Ghana's banking sector is facing headwinds as Non-Performing Loans (NPLs) continue to rise. According to the Bank of Ghana's July 2025 MPC report, the total stock of NPLs reached GH¢20.7 billion in June 2025. This represents a 1.3% increase from GH¢20.4 billion in June 2024, translating to a substantial 49.4% year-on-year growth.
Despite the overall increase, the report indicates some signs of improvement in the industry's asset quality. The NPL ratio saw a decline, dropping to 23.1% in June 2025 from 24.2% the previous year. When factoring in fully provisioned loan losses, the NPL ratio further decreases to 8.5% from 10.8%, suggesting a reduction in sub-standard non-performing loans.
The Bank of Ghana attributes this decline in the NPL ratio to the slower growth in the NPL stock compared to the overall growth in total loans.

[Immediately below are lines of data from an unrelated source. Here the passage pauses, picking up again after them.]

Computed values

Q: What does GGA-PBEsol give for tetragonal ordered Hf0.5Zr0.5N [P4mm] (-2% biaxial strain in the (001) plane) (remark: doubtful)?
A: The E_strained − E_unstrained is 22.00 meV atom⁻¹.

Task: estimate the GGA-PBEsol result for monoclinic Al3GaIn2N6 [Cm] (+3% shear strain between [100] and [010]).
Answer: E_strained − E_unstrained 2.749 meV atom⁻¹ and shear stress component 2.417 GPa

Q: What does PET-MAD-S 1.6+D3(BJ) (machine-learned potential) give for Ba3Y2S6 [I4/mmm] (+2.25% shear strain between [100] and [001])?
A: The E_strained − E_unstrained is 0.617 meV atom⁻¹ and the shear stress component is 0.287 GPa.

Q: What does PET-MAD-S 1.6+D3(BJ) (machine-learned potential) give for wolframite-type TaScO4 (-1.5% biaxial strain in the (001) plane)?
A: The E_strained − E_unstrained is 5.251 meV atom⁻¹ and the ⟨σ∥⟩ (tension positive) is -4.975 GPa.

Task: estimate the GGA-PBE result for a sheet of BiSbS3 (+1.5% biaxial strain in its plane).
Answer: E_strained − E_unstrained 3.404 meV atom⁻¹ and average in-plane stress (tensile positive) 1.348 N/m

Q: What does GGA-PBE give for tetragonal ordered ZnS0.5Te0.5 [P-4m2] (-2% biaxial strain in the (001) plane)?
A: The E_strained − E_unstrained is 4.798 meV atom⁻¹ and the ⟨σ∥⟩ (tension positive) is -1.566 GPa.

Q: What does PET-OMat-S (machine-learned potential) give for MgCd2Hg3Se6 [P3m1] (+3% uniaxial strain along [1-100])?
A: The E_strained − E_unstrained is 3.592 meV atom⁻¹ and the tension-positive uniaxial stress is 1.307 GPa.

Q: What does GGA-PBEsol give for an isolated sheet of CrVCl6 (-1% uniaxial strain in its plane, at right angles to a shortest lattice vector) (remark: doubtful: the cells may differ in a second way, such as a distortion that only some of them made, so their differences needn't come from the stated change)?
A: The E_strained − E_unstrained is -0.334 meV atom⁻¹ and the uniaxial stress as force per unit width (positive for tension) is -0.195 N/m.

Task: estimate the r²SCAN result for hexagonal Ga2InN3 [P63mc] (+3% uniaxial strain along [11-20]).
Answer: E_strained − E_unstrained 7.673 meV atom⁻¹ and tension-positive uniaxial stress 6.454 GPa

Task: estimate the SevenNet-l3i5 (machine-learned potential) result for Co3Ni5Si8 [Pm] (-2% uniaxial strain along [001]).
Answer: E_strained − E_unstrained 0.992 meV atom⁻¹ and tension-positive uniaxial stress -1.204 GPa

Q: What does SevenNet-0 (machine-learned potential) give for tetragonal Y2SrSi2 [P4mm] (+2% uniaxial strain along [001]) (remark: doubtful: it relaxed to a cell whose proportions differ from the given one's by over 8%)?
A: The E_strained − E_unstrained is 1.522 meV atom⁻¹ and the tension-positive uniaxial stress is 0.688 GPa.

Q: What does Tersoff (force field) give for alpha-quartz SiO2 (+1.2% uniaxial strain along [0001])?
A: The E_strained − E_unstrained is 0.420 meV atom⁻¹ and the tension-positive uniaxial stress is 0.822 GPa.

Task: estimate the MACE-MPA-0 (machine-learned potential) result for NiAg11Sn3Sb [Pm] (-2% biaxial strain in the (100) plane).
Answer: E_strained − E_unstrained 3.423 meV atom⁻¹ and ⟨σ∥⟩ (tension positive) -1.472 GPa

Task: estimate the GFN1-xTB (tight binding) result for In6P5As [Pm] (+1% biaxial strain in the (001) plane).
Answer: E_strained − E_unstrained 1.669 meV atom⁻¹ and ⟨σ∥⟩ (tension positive) 1.044 GPa

Task: estimate the rigid-ion Morse (force field) result for tetragonal Ti2CaBaO6 [P4mm] (-3% biaxial strain in the (001) plane) (remark: doubtful: it relaxed to a cell whose proportions differ from the given one's by over 8%).
Answer: E_strained − E_unstrained 19.34 meV atom⁻¹ and ⟨σ∥⟩ (tension positive) -8.965 GPa

Task: estimate the PET-OMat-S (machine-learned potential) result for trigonal Pb2TlIr2 [P-3m1] (+1.2% uniaxial strain along [0001]).
Answer: E_strained − E_unstrained 0.318 meV atom⁻¹ and tension-positive uniaxial stress 0.405 GPa

Task: estimate the r2SCAN+D3(BJ) result for monoclinic BiSbSeTe2 [Cm] (-2.4% uniaxial strain along [100]).
Answer: E_strained − E_unstrained 1.558 meV atom⁻¹ and tension-positive uniaxial stress -0.648 GPa

Task: estimate the rev-vdW-DF2 result for ScGe2BiSe5 [P3m1] (+1% biaxial strain in the (0001) plane).
Answer: E_strained − E_unstrained 1.106 meV atom⁻¹ and ⟨σ∥⟩ (tension positive) 0.739 GPa

Task: estimate the GGA-PBEsol result for trigonal Zn3HgS2Te2 [P3m1] (-1% biaxial strain in the (0001) plane).
Answer: E_strained − E_unstrained 1.703 meV atom⁻¹ and ⟨σ∥⟩ (tension positive) -1.007 GPa

Q: What does PBE+D3(BJ) give for monoclinic PtZrS4 [P2/m] (-4.5% uniaxial strain along [010])?
A: The E_strained − E_unstrained is 19.79 meV atom⁻¹ and the tension-positive uniaxial stress is -7.116 GPa.

Task: estimate the PET-OMat-S (machine-learned potential) result for NaY2FeO6 [R-3] (+1.5% uniaxial strain along [0001]).
Answer: E_strained − E_unstrained 1.079 meV atom⁻¹ and tension-positive uniaxial stress 1.839 GPa

Task: estimate the GFN1-xTB (tight binding) result for Bi2Se [P-3m1] (+3% biaxial strain in the (10-10) plane) (remark: doubtful: the cells may differ in a second way, such as a distortion that only some of them made, so their differences needn't come from the stated change).
Answer: E_strained − E_unstrained -11.02 meV atom⁻¹ and ⟨σ∥⟩ (tension positive) 2.087 GPa

Task: estimate the rev-vdW-DF2 result for rhombohedral Li2HCl [R-3m] (+1% uniaxial strain along [1-100]).
Answer: E_strained − E_unstrained 0.161 meV atom⁻¹ and tension-positive uniaxial stress 0.391 GPa

Task: estimate the PET-OMat-S (machine-learned potential) result for Ga6AlSb7 [R3m] (+2.4% uniaxial strain along [0001]).
Answer: E_strained − E_unstrained 4.481 meV atom⁻¹ and tension-positive uniaxial stress 1.955 GPa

However, concerns remain regarding the concentration of NPLs within specific sectors.
Private Sector Bears the Brunt
The private sector continues to be the primary driver of non-performing loans, accounting for a significant 96.4% of the total NPLs in June 2025, a slight increase from 95.6% in June 2024. Conversely, the public sector's share declined to 3.6% from 4.4%.
Sector-Specific Challenges
Certain sectors are experiencing more acute challenges than others. The commerce and finance sector recorded the highest NPL ratio at 27.0%, a notable increase from 19.7% a year ago. The agriculture, forestry, and fishing sectors also saw increases in their NPL ratios. The services sector saw a decrease, while the manufacturing sector's ratio remained unchanged.
Industry experts are worried about the impact of rising NPLs on efforts to reduce lending rates. Financial institutions typically consider NPL ratios and borrower payment delays when pricing loans. Some businesses attribute delayed loan repayments to government delays in paying contractors. These delays make it difficult for businesses to meet their financial obligations.
Addressing the rising NPLs is crucial for maintaining the stability and growth of Ghana's banking sector. Further analysis and targeted interventions are needed to mitigate the risks and support businesses in managing their debt obligations.